Their skill in magic ties them to Odin, as does the fact that they are clearly berserks, members of the fierce warrior-clan associated with the cult of Odin in literary and artistic sources. Snorri’s description of the berserk lines up very closely with Saxo’s, and the Icelander makes the connection to Odin explicit.Often, impelled by sudden strong fits of madness they would bellow wildly, bite at their shields, swallow hot coals and walk through any bonfire; nothing else could appease their frenzied bouts but rigorous chains or the slaughter of human beings.
Odin could make his enemies battle-blind, or deaf, or panic-struck, and their weapons so blunt that they could cut no better than a willow-wand; but his own men dashed forward without armor, and became as frenzied as dogs or wolves. They chewed their shield-rims, and became as strong as bears or bulls, and slaughtered people at a single stroke, but neither fire nor iron could touch them.

__________

— ACTIVITY —
List all the animals to which Odin's men are compared in the passage on berserks.

— DATA —
__________

First-principles data

compound & system & method & remark & reaction energy (electronic) [eV] & thermodynamic driving force as ΔG of reaction at 200 °C, each gas at 1 bar [eV] & thermodynamic driving force as ΔG of reaction at 300 °C, each gas at 1 bar [eV] & thermodynamic driving force as ΔG of reaction at 400 °C, each gas at 1 bar [eV] \\
\hline
reaction Ru(C6H6)(tmm)(g) + 4 (CH3)2NNH2(g) → Ru(s) + C6H6(g) + 4 CH3NCH2(g) + 4 HCN(g) + 7 H2(g) & tmm: trimethylenemethane & rev-vdW-DF2 & this method missed its lab check, putting depositions too far uphill & 5.81 & -3.78 & -5.37 & -6.97 \\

DFT results

compound  space group  system  functional  surface energy σ [J/m²]
tetragonal P9Se7Zr8  #99  (001) slab  r2SCAN+rVV10  0.33
orthorhombic CaDySi2  #59  (001) slab  r2SCAN meta-GGA  0.56
monoclinic BrInTe  #14  (101) slab  r2SCAN+rVV10  0.21
hexagonal B2Os3Y  #191  (11-21) slab  DFT (PBE)  2.31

At the DFT-HSE06 level, Y2AgGa (Amm2) shows a calculated energy gap of 0.0 eV.
According to DFT-r2SCAN, InAlN2 (P3m1) (at 5 GPa) has a calculated energy gap of 1.5 eV. In experiments on Al0.5In0.5N (alloy, wurtzite, P63mc), the optical gap is 2.56 eV (film, sputtered on sapphire, degenerate n-type 10^20-10^21 cm-3, Burstein-Moss shifted).
According to DFT-PBEsol, Sn2GeSi (Cm) has a calculated energy gap of 0.0 eV.
At the optPBE-vdW level, Zn4InHg3Al4 (I4mm) shows a calculated energy gap of 0.0 eV.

Crystal	Space group	System	Theory	Remark	Nominal tensile strain at the stress maximum [%]
NiSi	Pnma	MnP-type phase, cell edges b < a < c, stretched along [001] with zero transverse and shear stresses	r2SCAN	not checked against measurements; the functionals may not fail in the same way; not well converged with the k-mesh, so an early peak may not be real	14
BN	F$\bar{4}$3m	under [110] uniaxial tensile stress	PBEsol	not checked against measurements; in r2SCAN an instability sets in before the peak	22.5
NiAl	Pm$\bar{3}$m	under [211] uniaxial tensile stress	r2SCAN	not checked against measurements	21.9
Ti	P6$_{3}$/mmc	under [0001] uniaxial tensile stress	RPBE	not checked against measurements; in r2SCAN the structure is unstable, or nearly so, even before it's strained; another distortion may set in much earlier; sensitive to the electronic smearing; earlier instabilities weren't tested	42.5
Ge	Fd-3m	in tension along [110], other stresses relaxed	PBEsol	not checked against measurements	17.5
RuSi	Pm-3m	in tension along [100], other stresses relaxed	RPBE	not checked against measurements; in r2SCAN an instability sets in before the peak	10
ZnO	P6$_{3}$mc	wurtzite phase, under uniaxial tensile stress in the [10$\bar{1}$0] direction	PBEsol	not checked against measurements	15
Al	Fm$\bar{3}$m	under [111] uniaxial tensile stress	RPBE	not checked against measurements; in r2SCAN an instability sets in before the peak	30
Al2O3	R-3c	corundum-type structure, in tension along [0001], other stresses relaxed	PBEsol	not checked against measurements; in r2SCAN an instability sets in before the peak	20
CoSi$_{2}$	Fm$\bar{3}$m	cubic fluorite phase, [221] tensile loading, zero lateral and shear stresses	RPBE	not checked against measurements; the structure may change to another form before the highest stress; the functionals may not fail in the same way	27.5
HfO$_{2}$	P2$_{1}$/c	monoclinic baddeleyite phase, a < b < c, β = 100°, [010] tension, all other stress components relaxed	r2SCAN	not checked against measurements	10.9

We ran DFT-HSE06 on Y2HfS5 [Pbam] and found that its calculated smallest valence-to-conduction band separation at the same k-point is 1.17 eV and its calculated band gap including spin-orbit coupling is 1.16 eV.
We ran DFT-HSE06 on WVNaRb₄O₄F₈ [Pmm2, no. 25] and found that its calculated smallest valence-to-conduction band separation at the same k-point is 4.88 eV and its calculated band gap including spin-orbit coupling is 4.80 eV.
When 3R-NbS2 [R3m] is calculated with DFT-HSE06, the calculated smallest valence-to-conduction band separation at the same k-point is 0.70 eV.
We ran DFT-r2SCAN on KSbO3 [Fd-3m] and found that its calculated smallest valence-to-conduction band separation at the same k-point is 2.46 eV.
We ran DFT-HSE06 on Ga3AlO6 [Pna21] and found that its calculated smallest valence-to-conduction band separation at the same k-point is 4.78 eV. When Al0.5Ga1.5O3 (alloy, monoclinic beta, C2/m) is measured, the band gap is 5.15 eV (film, XPS energy loss onset).
When Ba₉Na₁₄K₄O₁₈ [P4mm, no. 99] is calculated with DFT-HSE06, the calculated smallest valence-to-conduction band separation at the same k-point is 3.06 eV.
When Ac₆RbP₅Te₂ [R3̄m, no. 166] is calculated with DFT-HSE06, the calculated smallest valence-to-conduction band separation at the same k-point is 0.87 eV, the D_calc is 6.46 g/cc and the energy relative to competing phases is 27 meV/atom.
When Ba₂CeO₈ [I4̄2m, no. 121] is calculated with DFT-HSE06, the calculated smallest valence-to-conduction band separation at the same k-point is 3.91 eV and the calculated band gap including spin-orbit coupling is 3.76 eV.
When plutonyl sulfate [P1̄, no. 2] is calculated with DFT-HSE06, the calculated smallest valence-to-conduction band separation at the same k-point is 3.48 eV.
When FeBiSr₂Sb₂O₁₂ [P312, no. 149] is calculated with DFT-HSE06, the calculated smallest valence-to-conduction band separation at the same k-point is 2.69 eV.
When Hg2ScIn3Sn2S12 [C2/m] is calculated with DFT-HSE06, the calculated smallest valence-to-conduction band separation at the same k-point is 1.93 eV.
We ran DFT-HSE06 on Sn2SeS [R3m] and found that its calculated smallest valence-to-conduction band separation at the same k-point is 0.27 eV and its calculated band gap including spin-orbit coupling is 0.14 eV.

First-principles data

MgO$_{8}$P$_{2}$Sn (No. 12) was studied in LDA (remark: doubtful: it includes the strain energy of another functional's geometry), where its enthalpy of formation equals -2.5 eV atom⁻¹. Y2ZnIn (Imm2) was studied in AM05 (remark: doubtful: it includes the strain energy of another functional's geometry), where its enthalpy of formation equals -0.4 eV atom⁻¹. Within r2SCAN, C$_{8}$H$_{7}$NO$_{2}$ (No. 4) (remark: doubtful: it includes the strain energy of another functional's geometry) is found to have an enthalpy of formation of -0.3 eV atom⁻¹. Hg$_{8}$SeTe$_{7}$ (No. 25) was studied in SCAN+rVV10, where its enthalpy of formation equals -0.1 eV atom⁻¹. Within PBEsol, Ti3NbRu2 (P4/mmm) is found to have an enthalpy of formation of -0.5 eV atom⁻¹. Within PET-OMat-S (machine-learned potential), WRh3 (P63/mmc) is found to have an enthalpy of formation of -0.3 eV atom⁻¹. H$_{4}$IN phase III was studied in rev-vdW-DF2, where its enthalpy of formation equals -0.5 eV atom⁻¹. When H4IN (Fm-3m) is measured, the formation enthalpy is -201.4 kJ/mol (298 K). CCaFO$_{3}$Rb (No. 187) was studied in r2SCAN, where its enthalpy of formation equals -2.6 eV atom⁻¹. CoScSi$_{2}$Ta (No. 12) was studied in PET-OMat-S (machine-learned potential), where its enthalpy of formation equals -0.7 eV atom⁻¹. Within SCAN, Ba$_{3}$GeHfO$_{7}$ (No. 107) (remark: doubtful: it includes the strain energy of another functional's geometry) is found to have an enthalpy of formation of -3.1 eV atom⁻¹. HfPt$_{2}$SnTe$_{8}$ (No. 12) was studied in r2SCAN+rVV10, where its enthalpy of formation equals -0.5 eV atom⁻¹. BaN$_{2}$Si (No. 122) was studied in PBEsol+D3(BJ), where its enthalpy of formation equals -1.5 eV atom⁻¹. CdCl$_{2}$Mg (No. 194) was studied in PET-OMat-S (machine-learned potential) (remark: doubtful: it includes the strain energy of another functional's geometry), where its enthalpy of formation equals -1.4 eV atom⁻¹. NPRu (No. 8) was studied in PET-OMat-S (machine-learned potential), where its enthalpy of formation equals -0.2 eV atom⁻¹. Within LDA, Cu$_{7}$Nb (No. 225) (remark: doubtful: it includes the strain energy of another functional's geometry) is found to have an enthalpy of formation of 0.3 eV atom⁻¹. C$_{4}$MoTi$_{3}$ (No. 139) was studied in HSE06, where its enthalpy of formation equals -0.8 eV atom⁻¹.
First-principles data

orthorhombic HGaO₂ (Pnnm, No. 58) by LDA (remark: doubtful: it includes the strain energy of another functional's geometry) → formation energy -1.89 eV/atom; vs lab value: HGaO2 (Pnma): formation enthalpy = -705.1 kJ/mol (powder, from solubility measurements and heat-capacity entropy)
CuAu-ordered GaP₀.₅As₀.₅ by GGA-PBEsol → calculated band gap 1.04 eV; vs lab value: GaP0.5As0.5 (alloy, F-43m): band gap = 2.0 eV (300 K)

Calculated properties

- Ag1 Pd2 S3 (P3̄m1, trigonal): r2SCAN formation energy from the elements -0.3 eV/atom
- Ga5Sn4 (I4/mmm): r2SCAN formation energy from the elements 0.2 eV/atom
- CoAl2 (P-62m): r2SCAN formation energy from the elements -0.3 eV/atom
- Cl9 Cs3 Na1 Ti2 (C2/m, monoclinic): r2SCAN+U+rVV10 formation energy from the elements -2.1 eV/atom
- Sr2CaSnTe4 (P2/m): r2SCAN+rVV10 formation energy from the elements -1.5 eV/atom
- La4 O1 Zn2 (I4/mmm, tetragonal): r2SCAN formation energy from the elements -1.0 eV/atom
- Ac1 Ag1 Mg1 P2 (P3m1, trigonal): r2SCAN formation energy from the elements -1.0 eV/atom
- Au4 Ga1 (Cmmm, orthorhombic): r2SCAN formation energy from the elements -0.1 eV/atom
- Ag1 Cl6 Pb1 Rb2 (P2₁/c, monoclinic): r2SCAN+rVV10 formation energy from the elements -1.6 eV/atom
- Li2Hg(HF2)F4 (C2/m): r2SCAN formation energy from the elements -2.1 eV/atom
- K2Bi2US6 (C2/m): r2SCAN+rVV10 formation energy from the elements -1.2 eV/atom
- Al1 Au2 In1 Li4 (P4̄m2, tetragonal): r2SCAN formation energy from the elements -0.5 eV/atom
- O9 Rh2 Sr4 Ti1 (P321, trigonal): r2SCAN formation energy from the elements -2.6 eV/atom
- Fe1 Ge1 O1 (Amm2, orthorhombic): r2SCAN formation energy from the elements -0.7 eV/atom
- Cu1 Ga4 Ir1 Y2 (Amm2, orthorhombic): r2SCAN formation energy from the elements -0.7 eV/atom
- Ba1 Ir3 Si2 (P6/mmm, hexagonal): r2SCAN formation energy from the elements -0.7 eV/atom
- B1 Ge1 La2 Pd6 (R3̄m, rhombohedral): r2SCAN formation energy from the elements -0.8 eV/atom
- KAgSnBr6 (P-31c): r2SCAN+rVV10 formation energy from the elements -0.9 eV/atom
- CeS2Br2 (C2/m): r2SCAN+rVV10 formation energy from the elements -1.5 eV/atom
- As4 Hf1 Pd4 Zr2 (Pm, monoclinic): r2SCAN formation energy from the elements -0.9 eV/atom
- Ce4 O10 Th1 (I4/m, tetragonal): r2SCAN formation energy from the elements -3.8 eV/atom
- C₃₆H₂₄Cl₄N₂O₈ (P1̄, triclinic): r2SCAN+rVV10 formation energy from the elements -0.2 eV/atom
- Ba2 Bi4 Mg2 Y1 (C2/m, monoclinic): r2SCAN+rVV10 formation energy from the elements -0.9 eV/atom
- In3 Pd1 Pt12 (P4/mmm, tetragonal): r2SCAN formation energy from the elements -0.3 eV/atom
- Ag1 F6 Na1 Si1 (P312, trigonal): r2SCAN formation energy from the elements -2.9 eV/atom
- Ca2 O6 Ta1 Y1 (Pc, monoclinic): r2SCAN formation energy from the elements -3.5 eV/atom
- Co1 F5 Zn1 (P1̄, triclinic): r2SCAN+U formation energy from the elements -2.3 eV/atom
- Eu3Al2As4 (C2/c): r2SCAN+rVV10 formation energy from the elements -1.2 eV/atom
- Co3 O8 Rb8 (C2/m, monoclinic): r2SCAN+U formation energy from the elements -1.4 eV/atom
- WPdPt14 (P4/mmm): r2SCAN formation energy from the elements -0.1 eV/atom
- Pm2 Rb2 S6 U1 (C2/m, monoclinic): r2SCAN+rVV10 formation energy from the elements -2.0 eV/atom
- Si6 Y4 Zn5 (Cmc2₁, orthorhombic): r2SCAN formation energy from the elements -0.6 eV/atom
Calculated properties

| formula | symmetry | system | method | ionization potential [eV] |
|---|---|---|---|---|
| Ca2Si3O8 | P21/c | (102) surface | DFT-r2SCAN | 4.87 |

According to DFT (r2SCAN), the 12 non-hydroxyl O atoms (those within 4 Å of the defect) at interstitial H (charge -1; as a hydroxyl; nearest metals Zn at 2.4 Å, Ga at 2.4 Å, Zn at 2.5 Å, In at 2.7 Å and In at 2.8 Å) in amorphous InGaZnO4 (remark: not checked against measurements; a learned potential made the glass; metals trap two of the electrons, and in HSE06 such forms are almost never as stable as charge +1; without the cell's charged background, about 0.2 eV higher per unit of positive charge) has a mean initial-state ΔEB(O 1s) relative to the same atoms with no defect of -0.04 eV.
DFT results

| Compound | Space group | System | Method | Remark | O 1s binding energy shift with respect to the corresponding site in the pristine bulk [eV] | ΔE$_B$(O 1s) relative to the perfect-crystal O site average [eV] | Initial-state O 1s binding-energy shift with respect to the corresponding site in the pristine crystal [eV] | Core-hole screening component of the oxygen 1s XPS chemical shift vs. the same crystallographic site in the defect-free crystal [eV] |
|---|---|---|---|---|---|---|---|---|
| monoclinic InGaZnO$_4$ (indium gallium zinc oxide) | P2/m, monoclinic | vacancy–Zn complex (V$_{\mathrm{O}}$–Zn$_{\mathrm{Ga}}$), Ga and Zn ordered in rows, charge -1, on the O site with 2 Ga at 1.88 to 2.15 Å and 2 Zn at 1.97 Å, atom: O with 1 Ga at 1.86 Å and 3 Zn at 1.95 to 2.20 Å, 2.1 Å from the defect | r2SCAN ΔSCF | such values missed their lab check | -0.93 | -0.66 | -0.80 | -0.13 |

__________

— REPLY TO THE TASK —
Dogs, wolves, bears and bulls.